BRIEF:
Out of the material that follows, write out exactly the lines from the line with "formation energy: -0.28 eV atom⁻¹" to the line with "formation energy: -0.39 eV atom⁻¹", both ends included, and no others.
::: RECORDS PROVIDED
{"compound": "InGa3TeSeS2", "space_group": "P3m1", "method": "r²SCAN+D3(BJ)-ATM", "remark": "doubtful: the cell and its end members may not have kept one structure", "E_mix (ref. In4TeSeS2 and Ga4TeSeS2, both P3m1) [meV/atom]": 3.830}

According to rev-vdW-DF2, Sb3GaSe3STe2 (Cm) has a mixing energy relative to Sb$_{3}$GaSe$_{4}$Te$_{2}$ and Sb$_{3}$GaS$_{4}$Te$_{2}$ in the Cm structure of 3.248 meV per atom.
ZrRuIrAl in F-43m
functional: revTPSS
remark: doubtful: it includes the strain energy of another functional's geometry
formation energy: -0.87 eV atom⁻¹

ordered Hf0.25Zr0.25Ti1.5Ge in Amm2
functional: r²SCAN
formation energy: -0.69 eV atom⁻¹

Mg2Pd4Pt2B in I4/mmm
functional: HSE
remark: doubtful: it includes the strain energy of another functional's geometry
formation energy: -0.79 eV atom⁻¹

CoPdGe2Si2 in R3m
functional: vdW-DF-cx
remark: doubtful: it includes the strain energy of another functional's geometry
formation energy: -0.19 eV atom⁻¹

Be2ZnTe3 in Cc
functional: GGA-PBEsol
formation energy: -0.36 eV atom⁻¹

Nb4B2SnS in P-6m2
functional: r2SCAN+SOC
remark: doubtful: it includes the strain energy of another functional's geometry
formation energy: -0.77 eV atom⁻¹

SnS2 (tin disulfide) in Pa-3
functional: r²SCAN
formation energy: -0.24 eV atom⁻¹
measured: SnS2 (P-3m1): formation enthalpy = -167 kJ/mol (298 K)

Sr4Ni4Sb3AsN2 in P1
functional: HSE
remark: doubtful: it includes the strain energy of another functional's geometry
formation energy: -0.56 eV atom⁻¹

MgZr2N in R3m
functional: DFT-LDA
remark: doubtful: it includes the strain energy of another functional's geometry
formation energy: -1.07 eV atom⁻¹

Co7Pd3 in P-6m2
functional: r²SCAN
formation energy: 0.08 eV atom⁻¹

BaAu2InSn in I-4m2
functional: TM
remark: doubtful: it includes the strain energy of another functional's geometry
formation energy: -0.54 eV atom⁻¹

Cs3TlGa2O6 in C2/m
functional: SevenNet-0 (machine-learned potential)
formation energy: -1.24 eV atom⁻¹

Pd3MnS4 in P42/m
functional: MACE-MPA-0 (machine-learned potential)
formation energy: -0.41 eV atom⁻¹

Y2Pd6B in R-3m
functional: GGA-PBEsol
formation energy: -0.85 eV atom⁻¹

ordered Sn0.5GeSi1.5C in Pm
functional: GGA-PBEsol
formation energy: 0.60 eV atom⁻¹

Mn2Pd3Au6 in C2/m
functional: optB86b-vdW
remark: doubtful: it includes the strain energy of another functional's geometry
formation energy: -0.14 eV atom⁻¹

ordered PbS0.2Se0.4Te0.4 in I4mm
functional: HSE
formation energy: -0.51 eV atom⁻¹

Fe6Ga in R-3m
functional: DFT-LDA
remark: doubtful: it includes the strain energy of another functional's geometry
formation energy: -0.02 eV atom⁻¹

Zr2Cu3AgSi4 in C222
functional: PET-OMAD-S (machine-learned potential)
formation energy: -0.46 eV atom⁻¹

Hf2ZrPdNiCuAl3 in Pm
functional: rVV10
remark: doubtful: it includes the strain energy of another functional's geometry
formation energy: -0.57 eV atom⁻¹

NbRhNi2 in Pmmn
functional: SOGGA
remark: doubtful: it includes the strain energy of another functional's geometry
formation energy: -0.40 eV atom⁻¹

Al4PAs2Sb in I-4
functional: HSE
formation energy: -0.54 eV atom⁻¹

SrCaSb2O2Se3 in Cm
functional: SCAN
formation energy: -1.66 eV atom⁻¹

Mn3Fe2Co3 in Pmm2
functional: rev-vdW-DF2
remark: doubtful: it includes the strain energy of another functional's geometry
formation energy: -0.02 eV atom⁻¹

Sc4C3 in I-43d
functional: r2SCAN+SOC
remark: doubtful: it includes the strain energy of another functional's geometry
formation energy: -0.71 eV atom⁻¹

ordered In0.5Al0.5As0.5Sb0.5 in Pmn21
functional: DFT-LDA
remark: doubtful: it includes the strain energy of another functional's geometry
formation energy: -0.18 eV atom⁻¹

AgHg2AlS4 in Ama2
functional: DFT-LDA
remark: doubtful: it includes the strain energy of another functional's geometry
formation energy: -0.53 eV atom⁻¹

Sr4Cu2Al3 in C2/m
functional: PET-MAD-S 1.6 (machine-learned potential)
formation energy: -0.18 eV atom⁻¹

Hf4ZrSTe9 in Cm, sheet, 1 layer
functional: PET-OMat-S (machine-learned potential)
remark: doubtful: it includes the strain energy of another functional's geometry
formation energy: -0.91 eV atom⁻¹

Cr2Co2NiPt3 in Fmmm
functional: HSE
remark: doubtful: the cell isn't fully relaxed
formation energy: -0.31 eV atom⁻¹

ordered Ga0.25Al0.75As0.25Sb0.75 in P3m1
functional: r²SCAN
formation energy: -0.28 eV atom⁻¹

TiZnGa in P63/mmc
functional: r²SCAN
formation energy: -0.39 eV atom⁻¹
::::::
::: RECORDS PROVIDED
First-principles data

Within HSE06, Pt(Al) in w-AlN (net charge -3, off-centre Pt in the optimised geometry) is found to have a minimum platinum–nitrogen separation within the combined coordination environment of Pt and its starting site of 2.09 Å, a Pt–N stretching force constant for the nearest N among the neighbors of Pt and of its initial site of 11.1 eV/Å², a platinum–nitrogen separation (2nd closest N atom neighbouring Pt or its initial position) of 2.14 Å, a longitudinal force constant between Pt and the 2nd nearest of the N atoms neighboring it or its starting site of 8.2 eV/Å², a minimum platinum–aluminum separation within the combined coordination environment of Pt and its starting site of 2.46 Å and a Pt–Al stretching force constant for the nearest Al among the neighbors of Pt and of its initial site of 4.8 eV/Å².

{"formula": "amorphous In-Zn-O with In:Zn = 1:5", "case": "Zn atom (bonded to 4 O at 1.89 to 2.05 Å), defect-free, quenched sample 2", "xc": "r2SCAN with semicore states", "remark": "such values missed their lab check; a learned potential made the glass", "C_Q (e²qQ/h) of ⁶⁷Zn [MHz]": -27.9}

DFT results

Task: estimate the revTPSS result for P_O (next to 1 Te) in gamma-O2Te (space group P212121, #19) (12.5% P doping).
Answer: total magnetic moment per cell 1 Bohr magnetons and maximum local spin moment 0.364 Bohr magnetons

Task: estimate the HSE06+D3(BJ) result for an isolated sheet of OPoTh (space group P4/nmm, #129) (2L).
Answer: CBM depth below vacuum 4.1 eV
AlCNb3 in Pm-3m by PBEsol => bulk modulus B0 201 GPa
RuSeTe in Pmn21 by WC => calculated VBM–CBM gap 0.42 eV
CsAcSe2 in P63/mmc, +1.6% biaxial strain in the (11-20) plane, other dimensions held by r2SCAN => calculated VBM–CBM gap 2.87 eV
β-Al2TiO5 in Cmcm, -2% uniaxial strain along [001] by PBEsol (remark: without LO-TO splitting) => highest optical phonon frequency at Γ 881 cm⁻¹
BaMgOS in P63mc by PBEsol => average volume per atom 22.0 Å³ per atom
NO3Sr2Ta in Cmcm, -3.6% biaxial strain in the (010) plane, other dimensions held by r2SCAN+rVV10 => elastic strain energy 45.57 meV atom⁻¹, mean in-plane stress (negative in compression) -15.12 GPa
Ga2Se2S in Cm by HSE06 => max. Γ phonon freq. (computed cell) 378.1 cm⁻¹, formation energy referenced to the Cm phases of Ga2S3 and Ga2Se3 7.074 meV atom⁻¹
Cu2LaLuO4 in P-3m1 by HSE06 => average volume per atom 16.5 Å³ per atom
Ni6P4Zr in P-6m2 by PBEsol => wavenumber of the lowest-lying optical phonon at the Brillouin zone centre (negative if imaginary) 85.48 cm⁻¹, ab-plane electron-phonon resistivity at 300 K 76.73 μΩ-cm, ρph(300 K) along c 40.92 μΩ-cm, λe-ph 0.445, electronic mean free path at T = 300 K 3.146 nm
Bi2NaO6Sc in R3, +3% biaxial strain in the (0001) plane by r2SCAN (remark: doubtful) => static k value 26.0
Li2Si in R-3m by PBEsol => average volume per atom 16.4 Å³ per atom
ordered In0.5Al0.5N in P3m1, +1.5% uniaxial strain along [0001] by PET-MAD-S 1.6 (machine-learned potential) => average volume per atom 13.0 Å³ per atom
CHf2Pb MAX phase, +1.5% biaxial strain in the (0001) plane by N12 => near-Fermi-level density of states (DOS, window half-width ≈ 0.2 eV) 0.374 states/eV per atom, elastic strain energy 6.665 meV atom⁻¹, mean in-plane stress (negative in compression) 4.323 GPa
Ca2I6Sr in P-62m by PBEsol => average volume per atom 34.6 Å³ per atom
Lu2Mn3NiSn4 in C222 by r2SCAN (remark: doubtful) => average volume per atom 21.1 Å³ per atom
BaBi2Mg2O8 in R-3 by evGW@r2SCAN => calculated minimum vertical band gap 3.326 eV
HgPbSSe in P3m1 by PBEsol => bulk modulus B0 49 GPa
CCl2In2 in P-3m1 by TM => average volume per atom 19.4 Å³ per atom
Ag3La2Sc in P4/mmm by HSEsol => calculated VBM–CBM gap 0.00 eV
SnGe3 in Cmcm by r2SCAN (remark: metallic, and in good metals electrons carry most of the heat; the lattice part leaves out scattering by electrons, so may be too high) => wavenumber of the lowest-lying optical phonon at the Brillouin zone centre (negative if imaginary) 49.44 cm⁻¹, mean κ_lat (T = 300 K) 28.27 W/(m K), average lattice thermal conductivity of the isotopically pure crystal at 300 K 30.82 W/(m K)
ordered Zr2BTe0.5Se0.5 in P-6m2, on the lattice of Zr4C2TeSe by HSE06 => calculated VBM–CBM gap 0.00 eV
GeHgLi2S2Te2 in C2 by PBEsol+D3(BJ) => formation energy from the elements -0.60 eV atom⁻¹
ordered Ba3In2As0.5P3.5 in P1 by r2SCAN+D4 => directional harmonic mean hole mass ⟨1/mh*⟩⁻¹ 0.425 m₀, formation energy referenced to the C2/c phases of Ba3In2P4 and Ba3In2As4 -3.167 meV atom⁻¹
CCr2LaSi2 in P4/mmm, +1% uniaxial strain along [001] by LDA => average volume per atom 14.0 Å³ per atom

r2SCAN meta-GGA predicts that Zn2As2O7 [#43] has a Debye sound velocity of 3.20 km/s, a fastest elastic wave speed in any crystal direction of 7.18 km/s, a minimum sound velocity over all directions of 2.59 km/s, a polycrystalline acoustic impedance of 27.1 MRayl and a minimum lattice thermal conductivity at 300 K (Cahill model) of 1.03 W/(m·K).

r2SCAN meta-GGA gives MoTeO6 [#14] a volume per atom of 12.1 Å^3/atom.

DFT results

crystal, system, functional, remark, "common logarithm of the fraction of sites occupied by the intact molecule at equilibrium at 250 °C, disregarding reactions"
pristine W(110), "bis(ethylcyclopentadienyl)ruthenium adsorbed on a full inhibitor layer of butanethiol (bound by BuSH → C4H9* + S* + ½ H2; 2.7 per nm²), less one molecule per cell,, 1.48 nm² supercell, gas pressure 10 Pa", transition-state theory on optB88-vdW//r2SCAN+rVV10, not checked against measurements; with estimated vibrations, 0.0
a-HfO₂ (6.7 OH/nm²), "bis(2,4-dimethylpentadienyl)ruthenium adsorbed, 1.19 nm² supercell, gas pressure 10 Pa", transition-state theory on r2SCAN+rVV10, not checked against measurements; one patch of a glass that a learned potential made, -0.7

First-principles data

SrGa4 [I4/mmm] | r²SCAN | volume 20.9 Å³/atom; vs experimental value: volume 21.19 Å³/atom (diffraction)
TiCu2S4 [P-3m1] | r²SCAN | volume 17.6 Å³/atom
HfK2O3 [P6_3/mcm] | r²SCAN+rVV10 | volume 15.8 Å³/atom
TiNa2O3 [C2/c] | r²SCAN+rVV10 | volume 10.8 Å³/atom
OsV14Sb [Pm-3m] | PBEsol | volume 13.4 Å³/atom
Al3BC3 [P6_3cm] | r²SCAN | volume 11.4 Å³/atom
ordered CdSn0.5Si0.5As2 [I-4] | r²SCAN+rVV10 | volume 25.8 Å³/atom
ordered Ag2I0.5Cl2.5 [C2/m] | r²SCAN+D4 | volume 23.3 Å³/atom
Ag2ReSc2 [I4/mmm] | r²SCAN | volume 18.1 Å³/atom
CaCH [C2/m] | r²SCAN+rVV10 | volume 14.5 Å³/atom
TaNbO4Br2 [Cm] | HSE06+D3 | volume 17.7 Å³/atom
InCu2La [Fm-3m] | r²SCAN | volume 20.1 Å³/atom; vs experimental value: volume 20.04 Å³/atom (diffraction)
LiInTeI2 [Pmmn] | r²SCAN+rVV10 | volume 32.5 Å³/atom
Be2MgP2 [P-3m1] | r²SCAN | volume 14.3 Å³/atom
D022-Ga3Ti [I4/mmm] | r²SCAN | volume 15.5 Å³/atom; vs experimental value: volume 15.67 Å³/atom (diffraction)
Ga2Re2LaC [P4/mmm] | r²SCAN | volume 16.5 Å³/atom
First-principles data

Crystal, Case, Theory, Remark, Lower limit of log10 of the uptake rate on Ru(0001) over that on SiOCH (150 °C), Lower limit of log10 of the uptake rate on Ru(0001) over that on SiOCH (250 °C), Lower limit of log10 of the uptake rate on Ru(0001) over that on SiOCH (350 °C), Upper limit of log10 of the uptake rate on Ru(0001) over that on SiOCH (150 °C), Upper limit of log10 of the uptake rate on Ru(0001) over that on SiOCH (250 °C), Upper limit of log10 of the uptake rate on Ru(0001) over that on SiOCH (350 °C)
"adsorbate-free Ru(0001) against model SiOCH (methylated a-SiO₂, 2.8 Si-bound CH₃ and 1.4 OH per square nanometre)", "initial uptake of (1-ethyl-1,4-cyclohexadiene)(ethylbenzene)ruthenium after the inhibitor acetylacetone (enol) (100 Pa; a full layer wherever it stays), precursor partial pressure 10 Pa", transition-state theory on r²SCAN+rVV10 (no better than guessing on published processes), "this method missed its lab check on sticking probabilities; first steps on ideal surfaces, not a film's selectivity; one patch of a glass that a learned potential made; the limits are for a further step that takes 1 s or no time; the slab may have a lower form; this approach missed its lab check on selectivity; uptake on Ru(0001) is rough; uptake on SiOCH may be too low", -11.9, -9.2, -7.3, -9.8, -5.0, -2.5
::::::
EXERCISE OUTPUT:
formation energy: -0.28 eV atom⁻¹

TiZnGa in P63/mmc
functional: r²SCAN
formation energy: -0.39 eV atom⁻¹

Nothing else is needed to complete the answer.